It would be hard to have better travel-writer credentials than Sara Wheeler. Here the author of The Magnetic North and Terra Incognita, a specialist in Arctic and Antarctic adventure, turns her attentions to the land mass that sprawls across eight time zones, where any traveller is guaranteed to receive an ostentatiously frosty reception — initially, at least. Wheeler’s task has been to capture Russia through a bifocal lens: first through the eyes of the classic Russian authors she loves, and second through the lives of contemporary Russians we rarely hear about, outside of the Moscow–St Petersburg axis. ‘I was searching for a Russia not in the news — a Russia of common humanity and daily struggles — and my guides were writers of the Golden Age.’
This entertaining and insightful book performs two functions.

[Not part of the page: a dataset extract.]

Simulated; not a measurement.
{"formula": "K3CmSb2O6", "space_group": "P-3m1", "property": "effective masses", "method": {"name": "r²SCAN without spin–orbit coupling or phonons, as the bare bands' conductivity masses, averaged over each edge's carriers at 300 K", "program": "The DFT code and BoltzTraP2 26.3.1"}, "notes": ["A carrier's mass is the harmonic mean over directions.", "The distance to the next band is the least at one k-point, among the states within 0.1 eV of the edge.", "The masses are averaged over magnetic domains.", "The moments are held in their order, which a real crystal may have lost at 300 K. Another order, even of nearly the same energy, can halve or double a heavy mass.", "In reality an actinide's 5f bands are much changed by spin–orbit coupling and by correlation, which are left out, so the figures for any edge that is made of them are only a rough guide.", "The remaining notes are on the crystal's structure and ground state.", "Nearly all the compounds of Cm from which the hull is built are copies of like elements' compounds, so a missing competing phase is likelier than usual.", "The gap in r²SCAN is typically 20 to 30% too narrow, by our tests.", "With spin–orbit coupling a gap in r²SCAN is usually too narrow, so it needn't be nearer the real one than the gap without.", "r²SCAN can choose the wrong magnetic order, or give one to a crystal that really has none."], "caution": "Some of these results are doubtful; see the notes after them.", "values": {"electron_mass_mₑ": 0.8, "electron_masses_by_direction_mₑ": {"in the ab plane": 0.7, "along c": 1.1}, "electron_density_of_states_mass_mₑ": 1.2, "effective_density_of_conduction_states_at_300_K_per_cm3": 3.3e+19, "distance_to_the_next_conduction_band_of_its_spin_eV": 0.14, "hole_mass_mₑ": 3.2, "hole_masses_by_direction_mₑ": {"in the ab plane": 2.2, "along c": 47}, "hole_density_of_states_mass_mₑ": 3.9, "effective_density_of_valence_states_at_300_K_per_cm3": 1.9e+20, "distance_to_the_next_valence_band_of_its_spin_eV": 0.12}, "structure": {"cell": {"a": 6.138, "c": 7.139}, "sites": [["K", "1a", 0, 0, 0], ["K", "2d", "1/3", "2/3", 0.3576], ["Cm", "1b", 0, 0, 0.5], ["Sb", "2d", "1/3", "2/3", 0.8299], ["O", "6i", 0.1751, 0.8249, 0.6961]], "relaxed_in": "r²SCAN", "starting_structure": "a guess, made by putting other elements into another crystal's structure, with its cell estimated from like compounds, by learned potentials and a fit to DFT's volumes"}, "ground_state": {"method": "r²SCAN", "program": "dft", "energy_above_hull_meV_per_atom": 0, "magnetic_order": "antiferromagnetic"}, "notes_on_the_results": {"notes": ["The magnetic cell is twice as large as the crystal's primitive cell. That folds the bands, so the next band can be the same one, brought from another wavevector."], "on_the_method": {"known_error": "We have no test on magnets or on bands as narrow as its holes', whose masses depend strongly on the functional, and whose real carriers often hop as small polarons."}}, "run_times": {"this_property": ["r²SCAN single point with band energies, 6 runs (24 atoms, 90 k-points, spin-polarised): from 36 s (bands at 1 k-point) to 5.4 min (bands at 320 k-points) on 16 vCPUs, summing to 20 min.", "BoltzTraP2, band interpolation and Boltzmann transport (24 atoms, 10 bands, 520 irreducible k-points): 4 s on 4 vCPUs (AMD EPYC).", "Together these used 5.4 vCPU-hours."]}}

It’s a whistlestop guide to the best of Russian literature from 1800 to 1910. And it’s a beautiful piece of travel writing about the Russia of all our fantasies, from the ‘willow stooping over the central alley’ leading to Yasnaya Polyana, Tolstoy’s estate south of Moscow, to the distant shores of Lake Baikal, where Wheeler finds a delicious meal of white fish in a place where Chekhov could find only vodka (leaving him to surmise that Russians were pigs).
There’s plenty here for those who already know their classics (Tolstoy, Dostoevsky, Pushkin, Turgenev, Gogol), but it’s also put together brilliantly for anyone wishing to know more or just wanting to ease their way into a reading binge.